→ **Source document**
=== Begin Enclosure ===

A quick glance at any map of Cumbria reveals huge swathes of green in the south of the county too: woodland seems to dominate in the Duddon Valley, around Coniston and Hawkshead and along the shores of Windermere. Some of this, particularly in the Grizedale Forest, will be conifer plantation, but even here large expanses of deciduous woodland break up the regimented lines of green spruce, bringing a vibrant display.

Explore Claife Heights on the western side of Windermere and you’ll experience some of that variety. An unbroken line of good tracks and paths follows the shore of England’s longest lake for almost seven kilometres, hardly ever leaving the woods: from The Ferry House near Far Sawrey north, all the way to Wray Castle. Returning via the 244m top of Latterbarrow – a fine viewpoint over the treetops, and the many tarns that bejewel these gently rolling hills – makes for an excellent day out through a diversity of landscapes. But it’s also a fairly long day – at least 17km depending on which route you choose – so you’ll need to make sure you start early and have plenty of daylight.

Getting caught out here by autumn’s ever-lengthening nights is to be avoided at all costs... unless you’re deliberately seeking an encounter with the hooded figure that’s said to wander these dark forest tracks after dusk. The so-called Claife Crier is thought to be the spirit of a monk from Furness Abbey who was prevented from marrying the woman he loved by his monastic vows. Tormented, he retreated to the forests of Claife where he died of grief. Others say the sinister apparition is the ghost of one of the dozens of people who drowned in two boating tragedies on the lake in the 17th century.

My favourite part of the Lake District at this time of the year lies in the west of the National Park: Crummock Water and Loweswater. Every year, come the frosts of October and November, I grab my camera and head for the shores of these two lakes. In the hour or so after sunrise, a little mist invariably hangs over the water’s surface and, in some years, there may even be an early, light dusting of snow on top of the mountains. This area may lack the concentration of woodland that Borrowdale has, but it has something that the valley on the other side of the Honister Pass lacks. Don’t ask me what it is; it’s an almost ethereal quality created by the perfect combination of fell and lake.

=== End Enclosure ===

→ **Work task**
According to the text on autumn walks in Cumbria, what is the height of Latterbarrow's top?

→ **Excerpted data**
=== Begin Enclosure ===

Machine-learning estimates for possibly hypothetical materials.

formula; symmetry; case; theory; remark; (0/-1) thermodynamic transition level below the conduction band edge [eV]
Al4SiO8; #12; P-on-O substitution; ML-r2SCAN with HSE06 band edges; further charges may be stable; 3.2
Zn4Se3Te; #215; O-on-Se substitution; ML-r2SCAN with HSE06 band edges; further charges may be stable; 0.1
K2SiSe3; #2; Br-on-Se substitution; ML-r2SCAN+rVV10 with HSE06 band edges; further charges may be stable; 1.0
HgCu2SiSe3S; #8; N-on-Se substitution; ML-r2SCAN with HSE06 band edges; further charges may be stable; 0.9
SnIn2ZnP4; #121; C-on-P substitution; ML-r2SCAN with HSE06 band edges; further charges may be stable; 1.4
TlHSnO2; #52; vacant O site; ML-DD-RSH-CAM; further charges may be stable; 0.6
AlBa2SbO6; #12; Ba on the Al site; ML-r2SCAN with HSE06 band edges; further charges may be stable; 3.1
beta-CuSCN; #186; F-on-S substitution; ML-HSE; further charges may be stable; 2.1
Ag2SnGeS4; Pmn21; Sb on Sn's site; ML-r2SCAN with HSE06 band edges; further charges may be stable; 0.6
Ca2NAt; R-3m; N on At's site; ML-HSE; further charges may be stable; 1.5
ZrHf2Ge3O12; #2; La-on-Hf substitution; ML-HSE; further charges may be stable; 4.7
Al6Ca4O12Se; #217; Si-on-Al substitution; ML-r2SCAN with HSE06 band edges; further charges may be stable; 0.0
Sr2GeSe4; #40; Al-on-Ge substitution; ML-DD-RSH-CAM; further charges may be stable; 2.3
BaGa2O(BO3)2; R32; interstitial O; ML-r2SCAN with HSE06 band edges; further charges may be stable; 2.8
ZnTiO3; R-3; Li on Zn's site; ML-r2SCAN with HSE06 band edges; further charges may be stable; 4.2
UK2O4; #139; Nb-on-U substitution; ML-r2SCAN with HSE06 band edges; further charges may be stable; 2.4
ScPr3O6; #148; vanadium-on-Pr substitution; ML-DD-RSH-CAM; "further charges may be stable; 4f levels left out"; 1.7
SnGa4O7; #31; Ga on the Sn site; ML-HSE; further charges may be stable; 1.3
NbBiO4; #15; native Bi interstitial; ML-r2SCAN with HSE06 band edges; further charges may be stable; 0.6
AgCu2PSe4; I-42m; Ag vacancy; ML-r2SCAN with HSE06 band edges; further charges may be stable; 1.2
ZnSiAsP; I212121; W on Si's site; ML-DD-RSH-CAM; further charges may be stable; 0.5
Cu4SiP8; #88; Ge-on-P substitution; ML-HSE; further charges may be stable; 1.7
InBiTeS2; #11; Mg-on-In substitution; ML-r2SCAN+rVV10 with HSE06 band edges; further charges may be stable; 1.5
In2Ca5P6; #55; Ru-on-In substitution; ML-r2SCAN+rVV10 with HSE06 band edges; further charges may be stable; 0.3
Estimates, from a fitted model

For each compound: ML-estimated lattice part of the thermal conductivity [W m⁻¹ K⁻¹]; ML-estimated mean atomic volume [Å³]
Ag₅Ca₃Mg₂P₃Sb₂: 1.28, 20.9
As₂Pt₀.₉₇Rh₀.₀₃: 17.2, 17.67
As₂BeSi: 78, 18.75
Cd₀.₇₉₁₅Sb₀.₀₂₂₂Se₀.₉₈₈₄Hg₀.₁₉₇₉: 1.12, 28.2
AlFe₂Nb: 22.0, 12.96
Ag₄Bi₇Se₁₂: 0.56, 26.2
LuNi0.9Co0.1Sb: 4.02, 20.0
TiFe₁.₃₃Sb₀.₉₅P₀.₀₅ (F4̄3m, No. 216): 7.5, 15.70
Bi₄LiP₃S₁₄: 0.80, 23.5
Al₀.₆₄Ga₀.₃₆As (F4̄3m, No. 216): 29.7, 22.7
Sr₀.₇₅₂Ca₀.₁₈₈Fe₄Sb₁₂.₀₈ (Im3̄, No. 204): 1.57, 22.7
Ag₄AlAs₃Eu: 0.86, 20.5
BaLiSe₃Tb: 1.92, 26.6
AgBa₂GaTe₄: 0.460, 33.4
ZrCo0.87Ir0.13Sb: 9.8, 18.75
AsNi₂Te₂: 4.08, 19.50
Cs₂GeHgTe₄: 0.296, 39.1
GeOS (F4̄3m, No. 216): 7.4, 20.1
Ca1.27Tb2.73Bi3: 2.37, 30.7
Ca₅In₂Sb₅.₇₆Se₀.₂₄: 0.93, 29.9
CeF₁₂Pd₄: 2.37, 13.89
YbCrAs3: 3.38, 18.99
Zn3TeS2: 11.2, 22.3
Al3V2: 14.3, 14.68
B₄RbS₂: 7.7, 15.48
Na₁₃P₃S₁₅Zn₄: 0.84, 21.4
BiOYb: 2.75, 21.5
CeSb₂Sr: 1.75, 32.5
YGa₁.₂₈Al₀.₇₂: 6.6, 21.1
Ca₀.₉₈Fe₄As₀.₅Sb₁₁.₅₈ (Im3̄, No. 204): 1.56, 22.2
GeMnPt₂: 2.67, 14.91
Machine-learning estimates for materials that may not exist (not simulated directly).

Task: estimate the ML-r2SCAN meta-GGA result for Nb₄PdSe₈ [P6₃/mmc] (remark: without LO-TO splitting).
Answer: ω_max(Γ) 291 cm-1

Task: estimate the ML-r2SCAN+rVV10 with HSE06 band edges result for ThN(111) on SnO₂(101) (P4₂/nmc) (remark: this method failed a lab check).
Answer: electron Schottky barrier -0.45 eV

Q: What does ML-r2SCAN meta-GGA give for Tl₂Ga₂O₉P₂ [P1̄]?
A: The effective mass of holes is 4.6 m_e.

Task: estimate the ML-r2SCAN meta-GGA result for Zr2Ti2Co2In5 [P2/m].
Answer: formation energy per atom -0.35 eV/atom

=== End Enclosure ===

→ **Task answer**
244m